You keep wondering if there’s a better version, a different angle, a more profitable model. So you half-sell while mentally designing the next.

This means:

  • Your marketing is vague.

  • Your sales conversations lack conviction.

  • Your pricing feels like a guess.

I did this in my early years. I had an offer that was working. But I kept looking over the fence at other models.

The result was that I never went deep enough on what was already generating revenue.

The day I said “this is the offer, full stop, for the next 12 months” was the day my revenue started compounding.

You don’t need a perfect offer. You need a committed one.

2. The identity you won’t release.

This one is harder to see because it lives in how you describe yourself.

You still think of yourself as someone with a “side hustle,” even though you’ve been running a business with clients, systems, and the revenue has been your main source of income for the past two years.

The identity you hold onto determines the decisions you allow yourself to make.

I’ve seen founders turn down partnerships, speaking opportunities, and premium clients because their internal label said “I’m not that kind of business yet.”

The business was ready. The founder wasn’t.

You grow into a new identity by making decisions that match the business you’ve already built, not the one you used to have.

3. The Plan B you won’t kill.

This one is everywhere.

  • You’re building a business but you keep your resume updated.

  • You’re going all in but you also have two other “exploratory” projects running.

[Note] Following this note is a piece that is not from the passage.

Simulation summary

PET-OMat-S (machine-learned potential) gives SrBeTiPb2 [#129] (+1.5% biaxial strain in the (001) plane) an energy relative to the unstrained cell of 2.900 meV/atom and a mean in-plane stress, positive in tension of 1.168 GPa. DFT (r2SCAN) gives gallium(III) phosphide [#166] (+1.2% biaxial strain in the (0001) plane) an energy relative to the unstrained cell of 3.091 meV/atom and a mean in-plane stress, positive in tension of 2.169 GPa. PET-MAD-S 1.6 (machine-learned potential) predicts that In2GaAlN4 [#6] (-2% uniaxial strain along [001]) has an energy relative to the unstrained cell of 3.432 meV/atom and a uniaxial stress, positive in tension of -4.202 GPa. MACE-MPA-0 (machine-learned potential) predicts that KLaNb2O6 [#123] (-0.5% biaxial strain in the (100) plane) has an energy relative to the unstrained cell of 0.766 meV/atom and a mean in-plane stress, positive in tension of -1.848 GPa. rev-vdW-DF2 predicts that WGeSiO6 [#3] (+1.6% biaxial strain in the (010) plane) has an energy relative to the unstrained cell of 2.130 meV/atom and a mean in-plane stress, positive in tension of 1.348 GPa. MACE-MPA-0 (machine-learned potential) gives InGa2AlO6 [Cm] (+1.6% biaxial strain in the (001) plane) an energy relative to the unstrained cell of 5.115 meV/atom and a mean in-plane stress, positive in tension of 4.325 GPa. MEAM (force field) predicts that B2 PdAl [#221] (-0.5% biaxial strain in the (110) plane) has an energy relative to the unstrained cell of 0.477 meV/atom and a mean in-plane stress, positive in tension of -1.167 GPa. DFT (PBE) predicts that TiO2-II [Pbcn] (-0.8% uniaxial strain along [001]) has an energy relative to the unstrained cell of 0.575 meV/atom and a uniaxial stress, positive in tension of -2.015 GPa. DFT (LDA) predicts that ZnSiO3 [C2/m] (+2% uniaxial strain along [010]) has an energy relative to the unstrained cell of 3.608 meV/atom and a uniaxial stress, positive in tension of 6.205 GPa. GFN1-xTB (tight binding) predicts that SnSi2Ge3 [#156] (-0.5% uniaxial strain along [0001]) has an energy relative to the unstrained cell of 0.206 meV/atom and a uniaxial stress, positive in tension of -0.538 GPa. PBE+D3 predicts that ordered In0.5Ga0.5Sb [#156] (-1% uniaxial strain along [11-20]) has an energy relative to the unstrained cell of 0.663 meV/atom and a uniaxial stress, positive in tension of -0.635 GPa. Stillinger-Weber (force field) predicts that Zn3SeTe2 [#119] (+2.4% uniaxial strain along [001]) has an energy relative to the unstrained cell of 2.645 meV/atom and a uniaxial stress, positive in tension of 1.352 GPa. PET-MAD-S 1.6 (machine-learned potential) gives ordered Ta0.5Nb0.5C [#8] (-4.5% uniaxial strain along [100], other dimensions held) an energy relative to the unstrained cell of 27.63 meV/atom and a uniaxial stress, positive in tension of -18.81 GPa. PBE+D3 gives CsICl2 [R-3m] (+1.5% shear strain between [0001] and [1-100]) an energy relative to the unstrained cell of 0.165 meV/atom and a shear stress of 0.092 GPa. EAM (force field) gives Cu3Al5 [#6] (-3.6% biaxial strain in the (001) plane) an energy relative to the unstrained cell of 43.56 meV/atom and a mean in-plane stress, positive in tension of -12.90 GPa. DFT (PBE) gives disodium tellurite [#28] (-0.75% uniaxial strain along [100]) (remark: doubtful: it includes the strain energy of another functional's geometry) an energy relative to the unstrained cell of 0.943 meV/atom. GFN1-xTB (tight binding) predicts that Ga3PAs2 [#44] (+2.25% shear strain between [010] and [100]) has an energy relative to the unstrained cell of 0.813 meV/atom and a shear stress of 0.507 GPa. DFT (PBE) predicts that K2TaNbO6 [#99] (+0.75% uniaxial strain along [100]) has an energy relative to the unstrained cell of 0.687 meV/atom and a uniaxial stress, positive in tension of 2.376 GPa. SevenNet-l3i5+D3(BJ) (machine-learned potential) gives zinc-blende aluminium phosphide (+2.4% biaxial strain in the (110) plane) an energy relative to the unstrained cell of 12.46 meV/atom and a mean in-plane stress, positive in tension of 4.026 GPa. MACE-MPA-0 (machine-learned potential) gives Fe2Co2PdNi3 [#25] (+1% biaxial strain in the (001) plane) an energy relative to the unstrained cell of 1.732 meV/atom and a mean in-plane stress, positive in tension of 2.251 GPa. vdW-DF gives 2H-LiNbS2 [P63/mmc] (-3.6% uniaxial strain along [11-20]) an energy relative to the unstrained cell of 11.79 meV/atom and a uniaxial stress, positive in tension of -6.467 GPa. DFT (PBE) predicts that scheelite-type silver pertechnetate (+1% uniaxial strain along [001]) has an energy relative to the unstrained cell of 0.035 meV/atom and a uniaxial stress, positive in tension of 0.083 GPa. DFT (r2SCAN) predicts that Ga2BAs3 [#156] (+2% biaxial strain in the (0001) plane) has an energy relative to the unstrained cell of 8.848 meV/atom and a mean in-plane stress, positive in tension of 3.495 GPa. MACE-MPA-0 (machine-learned potential) predicts that ordered AlP0.75As0.25 [#8] (+3.6% biaxial strain in the (001) plane, other dimensions held) has an energy relative to the unstrained cell of 34.83 meV/atom and a mean in-plane stress, positive in tension of 6.760 GPa. MACE-MPA-0 (machine-learned potential) predicts that Sr2HfTiO6 [#87] (+1% biaxial strain in the (110) plane) has an energy relative to the unstrained cell of 2.775 meV/atom and a mean in-plane stress, positive in tension of 3.334 GPa. PET-MAD-S 1.6 (machine-learned potential) predicts that Pb2ZrTiO6 [R3m] (-3% uniaxial strain along [0001], other dimensions held) has an energy relative to the unstrained cell of 8.212 meV/atom and a uniaxial stress, positive in tension of -6.670 GPa. PET-OMAD-S (machine-learned potential) predicts that Ag2In [#25] (+2.4% biaxial strain in the (100) plane) has an energy relative to the unstrained cell of 5.959 meV/atom and a mean in-plane stress, positive in tension of 2.074 GPa. DFT (PBE) predicts that rhombohedral silver bismuth selenide [#166] (-1.2% biaxial strain in the (11-20) plane) has an energy relative to the unstrained cell of 1.899 meV/atom and a mean in-plane stress, positive in tension of -0.995 GPa. r2SCAN+D3(BJ) gives InGaAl2O6 [#146] (-2% uniaxial strain along [0001]) an energy relative to the unstrained cell of 3.808 meV/atom and a uniaxial stress, positive in tension of -6.286 GPa. MACE-MPA-0 (machine-learned potential) gives Zr3N2O3 [Cmc21] (-2% biaxial strain in the (100) plane) an energy relative to the unstrained cell of 8.811 meV/atom and a mean in-plane stress, positive in tension of -4.925 GPa. DFT (PBEsol) predicts that KNbSe2 [#194] (-2% biaxial strain in the (0001) plane) has an energy relative to the unstrained cell of 8.825 meV/atom and a mean in-plane stress, positive in tension of -3.058 GPa. MACE-MPA-0+D3(BJ) (machine-learned potential) gives PrBiTe2Cl2 [P4mm] (+1% uniaxial strain along [110]) an energy relative to the unstrained cell of 0.792 meV/atom and a uniaxial stress, positive in tension of 0.898 GPa.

At the r²SCAN level, UPdSb2 (P4/nmm) shows a net magnetic moment of 0.00 μB per atom. According to r²SCAN, ZrNi4Al2 (P21/m) has a mean Bader basin volume (Zr) of 13.0 Å³, a mean Bader basin volume (Ni) of 16.3 Å³ and a mean Bader basin volume (Al) of 6.9 Å³. According to r²SCAN+U, trigonal Rb3AgPu2O9 (No. 164) has a mean Bader basin volume (Rb) of 22.5 Å³, a mean Bader basin volume (Ag) of 17.1 Å³, a mean Bader basin volume (Pu) of 13.2 Å³ and a mean Bader basin volume (O) of 14.1 Å³. According to r²SCAN, TmAuGe (P63mc) has a bulk modulus of 107 GPa. According to r²SCAN, tetragonal CoPdAu (No. 129) has an interband ε2 (3 eV) of 9.9 and an interband ε2 (5 eV) of 4.6. At the r²SCAN level, ScPd2Si2 (P4/nmm) shows a mean interband ε2 from 800 to 2500 nm of 22. According to r²SCAN, orthorhombic LiTlPu2S4 (No. 63) has an electron density of states mass of 5.1 m_e, an effective density of conduction states at 300 K of 2.9e+20 per cm³, a distance to the next conduction band of its spin of 0.00 eV, a hole mass of 8.5 m_e, a hole density of states mass of 8.7 m_e and an effective density of valence states at 300 K of 6.5e+20 per cm³. According to r²SCAN with spin–orbit coupling, monoclinic BaAgSbSe3 (No. 11) has a valence spin splitting of 0.00 meV, a valence spin splitting coefficient α of 0.00 eV Å, a conduction spin splitting of 0.00 meV and a conduction spin splitting coefficient α of 0.00 eV Å. According to r²SCAN+U, orthorhombic Fe4O5 (No. 63) has a net magnetic moment of 0.00 μB per atom. At the r²SCAN+U level, orthorhombic Zn3CoO4 (No. 31) shows a largest spin moment within a sphere of 2.50 μB and a best other order less best altermagnet of -1.1 meV per magnetic atom. According to r²SCAN, tetragonal Sr2Mg3In4Al (No. 115) has a reflectance (450 nm) of 64 %, a reflectance (550 nm) of 58 %, a reflectance (633 nm) of 52 % and a reflectance (650 nm) of 52 %. At the r²SCAN level, cubic Sc12Pt6Bi (No. 204) shows a states at Fermi level with spin-orbit coupling of 0.53 per eV per atom. At the r²SCAN+rVV10 level, tetragonal BaCuSb (No. 109) shows a formation energy of -0.80 eV per atom. According to r²SCAN, Ti4Ni4Si7 (I4/mmm) has an absorption of a small sphere in water (400 to 700 nm) of 15 μm²/μm³ and an absorption of a small sphere in water (700 to 1350 nm) of 5.2 μm²/μm³. At the r²SCAN level, tetragonal MgNiPt4Ga2 (No. 123) shows a sizes of spin moments (with spin-orbit coupling, Ni) of 0.29 μB. According to r²SCAN+rVV10 shifted to the HSE06 gap, K2ErPuTe4 (P2/m) (remark: 4f levels left out) has a computed onset above band gap of 0.21 eV, an onset of direct absorption at 10 per μm of 2.80 eV, a direct absorption at 589 nm of 0.94 per μm and an efficiency of an ideal solar cell 0.5 μm thick by direct absorption of 17.9 %. According to GW (G0W0@r²SCAN), rhombohedral CaBi2SnO6 (No. 146) has a computed least direct gap of 4.65 eV, a quasiparticle weight at valence top of 0.76, a quasiparticle weight at conduction bottom of 0.81, a computed band gap with spin-orbit coupling of 4.05 eV and a computed least direct gap with spin-orbit coupling of 4.12 eV. At the r²SCAN+rVV10 level, trigonal UZr2S6 (No. 162) shows a distance to the next valence band of its spin of 0.63 eV. At the r²SCAN level, trigonal LiNpBe2H8 (No. 164) shows a volume of 9.6 Å³ per atom. At the r²SCAN level, Hf3Mn2In3 (P-62m) shows an interband ε2 (3 eV) of 14 and an interband ε2 (5 eV) of 9.0. At the r²SCAN level, tetragonal Ti8FeNi3 (No. 123) shows an interband ε2 (0.5 eV) of 61, an interband ε2 (0.75 eV) of 48, an interband ε2 (1 eV) of 36, an interband ε2 (1.25 eV) of 38, an interband ε2 (1.5 eV) of 33 and an interband ε2 (2 eV) of 26. According to r²SCAN, orthorhombic Y2Cu3Zn (No. 69) has a plasma frequency of 5.07 eV, a rms Fermi velocity of 5.04 ×10⁵ m/s, a resistivity times mean free path of 10.7 ×10⁻¹⁶ Ω m², a lowest plasma frequency of 4.62 eV, a highest plasma frequency of 5.39 eV and a resistivity times mean free path along best axis of 10.4 ×10⁻¹⁶ Ω m². Experimentally, CsMn2P2 (I4/mmm) has an ordered moment of 2.94 μB (for Mn, 3.5 K, neutron powder diffraction). At the r²SCAN level, tetragonal CsMn2P2 (No. 139) shows a largest spin moment within a sphere of 3.50 μB. According to r²SCAN, rhombohedral Hf2MnAl3 (No. 166) has a plasma frequency of 2.24 eV, a rms Fermi velocity of 2.15 ×10⁵ m/s, a resistivity times mean free path of 23.6 ×10⁻¹⁶ Ω m², a lowest plasma frequency of 1.89 eV, a highest plasma frequency of 2.80 eV and a resistivity times mean free path along best axis of 16.2 ×10⁻¹⁶ Ω m².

  • You tell people you’re committed, but privately you’ve mapped out what you’d do if this doesn’t work.

Plan B gives you comfort.

It also drains your focus, your urgency, and your willingness to do the hard things your primary business actually needs.

Sahil Bloom wrote something recently that stuck with me:

Ambitious people often let the search for the perfect option prevent them from choosing the beneficial one. They keep loops open that should have been closed months ago.

Here’s how to clear your decision debt

Write down the answers to these three prompts:

  1. What is my offer for the next 12 months?

  2. What label am I using for myself that no longer matches who I am?

  3. What backup option am I keeping alive that’s splitting my focus?

For each one, make the decision. Write it down as a statement, not a question.

Then tell someone. A business partner, a mentor, a friend.

Make the three calls. Clear the debt. Then build.